NASCAR is a complex sport and how it operates is often miss-understood. A negative ruling could have changed the sport forever. The plaintiff’s were extremely wealthy businessmen who had no incentive to fold their hand despite millions of dollars of legal fees. Public opinion could have easily swung against NASCAR in the local market where the case was being decided.
Working in lockstep with NASCAR’s General Counsel and outside counsel led by David Boies, Mr. Poston developed a communications strategy to simplify a complex legal message while appealing to NASCAR’s fan base.
While in court filings the two sides battled over how “relevant market” was to be defined, Mr.
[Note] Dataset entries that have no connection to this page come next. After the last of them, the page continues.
Simulation summary

Formula & Space group & Case & Theory & Remark & Result \\
\hline
Ir2Rh9Pt & P4/mmm & neutral Rh vacancy (site 4 of 4), 48-atom cell, from the pure elements & DFT-r2SCAN & - & defect formation enthalpy ΔH$_{f}$ 1.61 eV \\
rhombohedral AgPdPtB(11$\bar{2}$0) slab & R3m, no. 160 & 6.1 Å thin film & BLYP & doubtful: it includes the strain energy of another functional's geometry & γ$_{surf}$ 0.89 J/m^2 \\
orthorhombic Na$_{3}$B$_{20}$ & Cmmm, no. 65 & neutral missing boron atom (site 4 of 6), supercell size: 46 atoms & DFT-r2SCAN & - & avg. 1NN radial relaxation around the defect (+ outward, − inward) 0.036 angstrom; maximum displacement of a host atom from its unrelaxed position 0.221 angstrom \\
Zn3Ga3Al & R-3 & neutral Zn-on-Ga antisite, 28-atom cell, from the pure elements & r²SCAN+SOC & doubtful: it includes the strain energy of another functional's geometry & defect formation enthalpy ΔH$_{f}$ 0.02 eV \\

When CoKO₂ in #166 is calculated with PET-MAD-S 1.6+D3(BJ) (machine-learned potential), the average volume per atom is 11 Å³/atom. In experiments on CoKO2 (P4/nmm), the volume is 14.36 Å³/atom (diffraction).

We ran PET-OMAD-S (machine-learned potential) on AsAuCa in #187 and found that its formation energy is -0.8 eV per atom.

We ran DFT-r2SCAN on Bi₂Hg₃KRb₂ in #166 (with the lattice vectors of Rb₂KAu₃Bi₂) and found that its average distance from each atom to its closest neighbor is 3.240 Å and its average distance from the Hg site to its 2 nearest neighbors is 3.074 Å.

When As₄Ga₃In₄Sb₃ in #160 ((0001) biaxial strain, ε = +1%) is calculated with DFT-r2SCAN, the cell parameter a is 4.374 Å, the c lattice constant is 73.78 Å, the density ρ is 5.435 g/cc, the average distance from each atom to its closest neighbor is 2.576 Å, the shortest In–neighbor distance in the first coordination shell is 2.647 Å and the longest In–neighbour distance in the first coordination sphere is 2.840 Å.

DFT results

Task: estimate the HISS result for CrFeF6 (#148) (remark: not the ground state).
Answer: computed bandgap energy 5.28 eV

Q: What does DFT (PBEsol) give for SrNaN (#107)?
A: The formation energy from the elements is 0.22 eV per atom.

Task: estimate the MACE-MPA-0 (machine-learned potential) result for KLa2FeO6 (#148).
Answer: elastic stiffness coefficient c11 103.9 GPa, elastic stiffness coefficient c12 35.37 GPa, elastic stiffness coefficient c13 -0.99 GPa, elastic stiffness coefficient c33 75.62 GPa and elastic stiffness coefficient c44 6.02 GPa

Q: What does HSE06 hybrid DFT give for Cu6Zn2N (P4/mmm)?
A: The formation energy from the elements is 0.12 eV per atom.

Q: What does DFT (PBEsol) give for Mg2ScPd2 (#12) (+0.8% axial strain in the [001] direction)?
A: The maximum first-shell bond length around magnesium is 3.401 Å and the mean transverse normal strain is -0.371 %.

Task: estimate the DFT (PBEsol) result for Hg3S2Te (#44).
Answer: formation energy from the elements -0.16 eV per atom

Q: What does HSE06 hybrid DFT give for PtPd6Au (#225) (remark: without LO-TO splitting)?
A: The highest-frequency Γ mode without LO–TO splitting is 222 cm-1.

Task: estimate the DFT (PBEsol) result for BaAu2SiTe3Se (P1) (remark: without LO-TO splitting).
Answer: highest-frequency Γ mode without LO–TO splitting 375 cm-1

{"compound": "GeCrTe3", "space_group": "R-3, no. 148", "system": "2D slab, number of layers: 1", "method": "r2SCAN+D3(BJ)", "hole eff. mass (directional harmonic avg.) [mₑ]": 0.214, "largest atomic spin magnetic moment [μ_B]": 3.318}
{"compound": "chalcopyrite AgAlTe2", "method": "GGA-PBE", "hole eff. mass (directional harmonic avg.) [mₑ]": 0.241}
{"compound": "Sr3CaZn2N4", "space_group": "Amm2", "method": "r²SCAN", "remark": "doubtful", "hole eff. mass (directional harmonic avg.) [mₑ]": 0.823}
{"compound": "Ga2ScAlO6", "space_group": "R3, no. 146", "method": "GGA-PBEsol", "remark": "doubtful", "hole eff. mass (directional harmonic avg.) [mₑ]": 1.868}
{"compound": "LiCu2VS4", "space_group": "P-42m, no. 111", "method": "BLYP", "hole eff. mass (directional harmonic avg.) [mₑ]": 0.926}
{"compound": "ordered W0.5Mo0.5Te2", "space_group": "Pmmn, no. 59", "method": "DFT-LDA", "remark": "doubtful", "hole eff. mass (directional harmonic avg.) [mₑ]": 1.487}
{"compound": "Pb6TeS2Se3", "space_group": "Cm, no. 8", "method": "GGA-PBE", "hole eff. mass (directional harmonic avg.) [mₑ]": 0.390, "ΔH_mix relative to Pb2SSe (Cm) and Pb2TeSe (Cm) [meV per atom]": 5.247, "shear modulus (VRH average) [GPa]": 15.25, "isotropic Young's modulus in the Voigt–Reuss–Hill (VRH) scheme [GPa]": 38.47, "maximum phonon frequency at Γ (simulation cell) [1/cm]": 187.4, "isotropic Poisson ratio (VRH)": 0.262}
{"compound": "CsTl3Pb4Br12", "space_group": "Pm", "method": "GGA-PBE", "remark": "doubtful", "hole eff. mass (directional harmonic avg.) [mₑ]": 1.909}
{"compound": "BaSrF2I2", "space_group": "Imma", "method": "LAK", "remark": "doubtful", "hole eff. mass (directional harmonic avg.) [mₑ]": 1.090}
{"compound": "MgCd2C3N6", "space_group": "C2/m, no. 12", "method": "GGA-PBEsol", "hole eff. mass (directional harmonic avg.) [mₑ]": 0.869, "shear modulus (VRH average) [GPa]": 26.48, "isotropic Young's modulus in the Voigt–Reuss–Hill (VRH) scheme [GPa]": 72.93, "maximum phonon frequency at Γ (simulation cell) [1/cm]": 2073, "ΔH_mix relative to MgCN2 (R-3m) and CdCN2 (R-3m) [meV per atom]": 3.400, "isotropic Poisson ratio (VRH)": 0.377}
{"compound": "InGaSe2", "space_group": "P-3m1", "method": "r2SCAN+D3(BJ)", "hole eff. mass (directional harmonic avg.) [mₑ]": 0.221}
{"compound": "FeC2N2Te2", "space_group": "C2/m, no. 12", "system": "2D slab, number of layers: 1", "method": "GLLB-SC", "hole eff. mass (directional harmonic avg.) [mₑ]": 1.026}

Crystal; Theory; Remark; Result
the gas-phase dissociative ionization e⁻ + SnH3(NHtBu) → SnH3 + NHtBu⁺ (rearranged) + 2 e⁻; B2GP-PLYP-D3(BJ)//ωB97X-D3(BJ); not checked against measurements; thermochemical threshold energy at 0 K 7.84 eV
gas-phase reaction CoBr3 → CoBr2 + Br; PBE0-D3(BJ); -; "Co-Br distance to the leaving ligand in the reactant 2.223 Å; total Wiberg-Mayer bond order to the leaving ligand 0.83; relaxed force constant of the bond that breaks 213 N/m; Bader charge on the leaving ligand in the reactant -0.39 e; electronic dissociation energy to unrelaxed fragments 202 kJ/mol"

First-principles data

AlGa3In2Sb6 in P3m1 | GGA-PBEsol | ΔEf -0.07 eV atom⁻¹
Cu2S3Sn in Cm, uniaxial [100] strain of -1% | GGA-PBEsol | volume per atom 19.6 Å3/atom; vs measured: unstrained Cu2S3Sn (Cc): volume = 20.11 Å³/atom (diffraction)
Al2NP in P3m1 | SevenNet-l3i5 (machine-learned potential) | bulk elastic modulus 107 GPa
BiHf2NaO6 in P4mm | HSE | calculated minimum vertical band gap 4.196 eV
Ge2PbSn in P-4m2, uniaxial [001] strain of -2% | PET-OMAD-S (machine-learned potential) | volume per atom 30.0 Å3/atom
O3SnZn in Pnma | PBE+D3 | calculated minimum vertical band gap 1.090 eV; vs measured: O3SnZn (R-3): optical gap = 3.7 eV (at an unstated temperature, by optical absorption)
CCdSSi in P3m1, uniaxial [0001] strain of -0.5% | GGA-PBE | volume per atom 15.9 Å3/atom
CTaTi in Imma, (001)-plane biaxial strain: +2.25% | PET-OMAD-S (machine-learned potential) | volume per atom 13.4 Å3/atom
PS4Sb in P3m1 | SCAN (remark: doubtful: it includes the strain energy of another functional's geometry) | ΔEf 0.03 eV atom⁻¹
Co3NiSi8 in C2/m, (001)-plane biaxial strain: -1% | GGA-PBEsol | a-axis lattice constant 12.37 Å | unit-cell edge length b 3.725 Å | unit cell dimension c 6.572 Å | mass density 5.116 g/cm^3 | avg. NN distance rNN 2.286 Å | shortest Ni–X distance (X in the first shell) 2.315 Å
BiIn2O6Y in P-3m1, (0001)-plane biaxial strain: +4.5% | SevenNet-l3i5 (machine-learned potential) | volume per atom 15.6 Å3/atom
Ga3AlAs3Sb in Cm, +1.8% shear strain between [010] and [100] | HSE06@PBE | calculated band gap 1.06 eV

DFT results

compound & system & theory & remark & iridium 4f7/2 electron binding energy below the Fermi level after calibration against a single experimental peak [eV] & Ir 4f7/2 CLS relative to the substrate component [eV] & initial-state term of ΔE$_B$(Ir 4f7/2) relative to the substrate line [eV] & Ir 4f7/2 core-level shift from the substrate line (final-state part only) [eV] \\
\hline
(2×2)-O_fcc/Ir(111) at θ_O = 0.25 & surface Ir atom (bonded to H and 9 Ir, and to Si of the adsorbate; 1.1 Å below the adsorbate-free surface's top heavy atom) beside reacted SiH2 (split into SiH (on Ir and O) and H (on Ir)), coverage 0.98 × 10¹⁴ cm⁻² & r2SCAN ΔSCF on r2SCAN+rVV10 geometries & its lab check passed, but had no case like this; other products may be lower & 60.62 & -0.19 & -0.47 & 0.28 \\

First-principles data

A neutral O interstitial in trigonal F6K2Ru [#164] (27-atom cell) was studied in HSE06 hybrid DFT, where its total spin moment per cell equals 5.026 Bohr magnetons and its largest on-site spin moment equals 1.501 Bohr magnetons.
Within optB88-vdW, a two-dimensional structure of monoclinic Mo2ReS4Se2 [#8] (2 layers) is found to have an electronic DOS in a window of about ±0.2 eV centered on the Fermi energy of 0.594 states/eV per atom.
Within r2SCAN meta-GGA, the (101) surface of Ti5Sb3 [I4/mcm] (12.0 Å film) is found to have an electronic DOS in a window of about ±0.2 eV centered on the Fermi energy of 0.896 states/eV per atom.
As at the Te position (site 1 of 2) in trigonal Pt4SSe5Te2 [#156] (1 in 6) was studied in MS1 (remark: doubtful: it includes the strain energy of another functional's geometry), where its substitution energy equals 0.01 eV.
Within HSE03, hexagonal Al6RhZn2 [#189] is found to have a theoretical bandgap energy of 0.00 eV.
A neutral Pd vacancy (site 2 of 2) in PtPd4Cu3 [Pmma] (32-atom cell, from the pure elements) was studied in DFT (PBEsol), where its defect formation enthalpy ΔHf equals 1.57 eV.
Within vdW-DF-cx, tetragonal ClFRb [#139] is found to have a bulk elastic modulus of 25 GPa.
Within v2-sregTM, the neutral Au self-interstitial in trigonal Au3Ca2Zn6 [#157] (33-atom cell) is found to have an electronic DOS in a window of about ±0.4 eV centered on the Fermi energy of 0.390 states/eV per atom.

{"formula": "ZrGeO4", "sg": "I41/amd", "case": "biaxially strained by -1% in the (001) plane", "xc": "DD-r2SCANH", "calculated band gap [eV]": 7.42}
{"formula": "A15 V3Ga", "sg": "Pm-3n", "expt.": "band gap 0 eV (β, Cr3Si type, a metal, no gap)", "xc": "GW (G₀W₀@PBEsol)", "calculated band gap [eV]": 0.00}
{"formula": "TiSn2S6", "sg": "P-31m", "xc": "HSE06+D3(BJ)", "calculated band gap [eV]": 0.79}
{"formula": "InGaSSe", "sg": "Pmn21", "xc": "DFT-HSE06", "calculated band gap [eV]": 1.92}
{"formula": "KBa2BiO5", "sg": "Immm", "case": "(010) biaxial strain, ε∥ = -3%, ε⊥ = 0", "xc": "DFT-HSE06", "calculated band gap [eV]": 3.35}
{"formula": "Ta5Au", "sg": "P2/m", "xc": "LAK", "calculated band gap [eV]": 0.00}
{"formula": "Hf2ZrSnSe4S4", "sg": "C2/m", "xc": "rev-vdW-DF2", "calculated band gap [eV]": 0.00}
{"formula": "SiSSe", "sg": "Ima2", "case": "P = 6 GPa", "xc": "HSE06+D3", "calculated band gap [eV]": 2.64}
{"formula": "Ti2Ni", "sg": "I4/mmm", "case": "+2.4% biaxial strain in the (001) plane, other dimensions held", "xc": "WC", "calculated band gap [eV]": 0.00}
{"formula": "InGaAl2N4", "sg": "Amm2", "xc": "TASK", "calculated band gap [eV]": 2.80}
{"formula": "TaRh2Ga", "sg": "P4/mmm", "xc": "AM05", "calculated band gap [eV]": 0.00}
{"formula": "CsRbIn2I6", "sg": "Cm", "case": "on the lattice of CsRbIn2Br6", "xc": "DFT-HSE06", "calculated band gap [eV]": 2.66}
{"formula": "VPtGe", "sg": "P21/m", "xc": "LDA+SOC", "calculated band gap [eV]": 0.00}
{"formula": "CoPtSe4", "sg": "P2/m", "case": "uniaxial strain ∥ [010]: +3%", "xc": "DFT-r2SCAN", "calculated band gap [eV]": 0.00}
{"formula": "AlPO4", "sg": "P21", "case": "biaxially strained by -2.4% in the (001) plane", "expt.": "unstrained AlPO4 (phase not stated): optical gap 8.1 eV", "xc": "DFT (LDA)", "calculated band gap [eV]": 5.68}
{"formula": "Cu3Ga3SiSe8", "sg": "P-4", "xc": "GW (G₀W₀@r2SCAN)", "calculated band gap [eV]": 1.64}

Simulation summary

According to MACE-MPA-0 (machine-learned potential), Ga5Al2P2As5 (R3m) has a volume per atom of 22.8 Å3/atom.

Computed values

Compound; Symmetry; Functional; Lattice parameter a [angstrom]; c-axis lattice parameter [angstrom]; Mass density [g/cm^3]; ⟨dNN⟩ [angstrom]; Minimum first-shell coordination distance d_min of Fe [angstrom]; Maximum first-shell bond length around iron [angstrom]
V3Fe3Sn2; P-6m2, #187; DFT (PBE); 5.557; 4.406; 7.861; 2.564; 2.485; 3.072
Calculated properties

orthorhombic Fe3Co2Ni7 in Pmmm | EAM (force field) (remark: without LO-TO splitting) | highest Γ-point phonon frequency 311 cm^-1
AlB2-type YB2 | PET-OMat-S (machine-learned potential) (remark: without LO-TO splitting) | highest Γ-point phonon frequency 609 cm^-1
tetragonal YAlN2 in P4/mmm | PET-MAD-S 1.6 (machine-learned potential) (remark: without LO-TO splitting) | highest Γ-point phonon frequency 617 cm^-1
trigonal Al2InGa3As6 in P31m, (0001) biaxial strain, ε∥ = +1.6%, ε⊥ = 0 | GGA-PBEsol (remark: without LO-TO splitting) | highest Γ-point phonon frequency 344 cm^-1
rhombohedral ordered HgSe0.5Te0.5 in R3m | Stillinger-Weber (force field) (remark: without LO-TO splitting) | highest Γ-point phonon frequency 206 cm^-1
WGe2SiO8 in Cmm2 | PET-MAD-S 1.6 (machine-learned potential) (remark: without LO-TO splitting) | highest Γ-point phonon frequency 836 cm^-1
monoclinic Sn7SSe3Te3 in Cm | PET-OMat-S (machine-learned potential) (remark: without LO-TO splitting) | highest Γ-point phonon frequency 177 cm^-1
trigonal AlBN2 in P3m1, +1% equibiaxial strain in (0001) | GGA-PBEsol (remark: without LO-TO splitting) | highest Γ-point phonon frequency 1017 cm^-1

PbFCl-type bismuth oxybromide, two-dimensional crystal, 1 layer thick; evGW0@PBEsol; theoretical bandgap energy 4.13 eV; vs experiment: bulk BiOBr (P4/nmm): optical gap = 2.64 eV (powder, indirect, diffuse reflectance Tauc plot)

Calculations on triclinic K2Au2SnS4 (space group #2) with r2SCAN+rVV10 yield a mean Bader charge on potassium atoms of 0.84 e, a mean Bader charge on gold atoms of 0.03 e, a mean Bader charge on tin atoms of 1.58 e and a mean Bader charge on sulfur atoms of -0.83 e.
Calculations on RbK2AsO4 (space group I-42m) with DFT-r2SCAN yield a mean Bader charge on rubidium atoms of 0.87 e, a mean Bader charge on potassium atoms of 0.85 e, a mean Bader charge on arsenic atoms of 2.75 e and a mean Bader charge on oxygen atoms of -1.33 e.
With DFT-r2SCAN, we obtain for hexagonal Mn2Ta9S6 (space group #189) a mean Bader charge on manganese atoms of -1.13 e, a mean Bader charge on tantalum atoms of 1.02 e and a mean Bader charge on sulfur atoms of -1.15 e.
Calculations on cubic ScMn3Rh4 (space group #229) with DFT-r2SCAN yield a mean Bader charge on scandium atoms of 1.57 e, a mean Bader charge on manganese atoms of 0.76 e and a mean Bader charge on rhodium atoms of -0.96 e.
With DFT-r2SCAN, we obtain for trigonal PON (space group #145) a mean Bader charge on phosphorus atoms of 3.81 e, a mean Bader charge on oxygen atoms of -1.61 e and a mean Bader charge on nitrogen atoms of -2.20 e.
Calculations on CeCo2P2 (space group I4/mmm) with DFT-r2SCAN yield a mean Bader charge on cerium atoms of 1.52 e, a mean Bader charge on cobalt atoms of 0.05 e and a mean Bader charge on phosphorus atoms of -0.81 e.
With DFT-r2SCAN, we obtain for orthorhombic YMgCu2 (space group #38) a mean Bader charge on yttrium atoms of 1.58 e, a mean Bader charge on magnesium atoms of 1.41 e and a mean Bader charge on copper atoms of -1.49 e.
With r2SCAN+rVV10, we obtain for monoclinic Cs5Re2N6 (space group #15) a mean Bader charge on cesium atoms of 0.80 e, a mean Bader charge on rhenium atoms of 2.03 e and a mean Bader charge on nitrogen atoms of -1.34 e.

Computed values

Q: What does GGA-PBE give for Al₃Cu₂Ni (space group P4/mmm) (remark: doubtful: it includes the strain energy of another functional's geometry)?
A: The E_form is -0.34 eV/atom.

At the r²SCAN level, a (100)-oriented Ga₂CN surface in P-4m2, tetragonal shows a work function φ of 4.70 eV.
At the r²SCAN level, a (331)-oriented C15 Laves phase BaPd₂ surface shows a work function φ of 2.65 eV.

Poston streamlined the message by grouping NASCAR into the same categories as the NFL, MLB and NBA, which each have the rights and power to decide where its games will be played.
NASCAR won each round in the courtroom to maintain its successful business model and within the court of public opinion that it was acting in the interest of NASCAR’s 70 million fans, employees and vendors.
A U.S. District Court Judge initially dismissed the case in January 2008.
Likewise the appeal was won by NASCAR in December 2009 when a three judge federal panel from the U.S. 6th Circuit Court rejected claims by Kentucky Speedway that NASCAR violated antitrust laws by keeping it off the Sprint Cup Series schedule.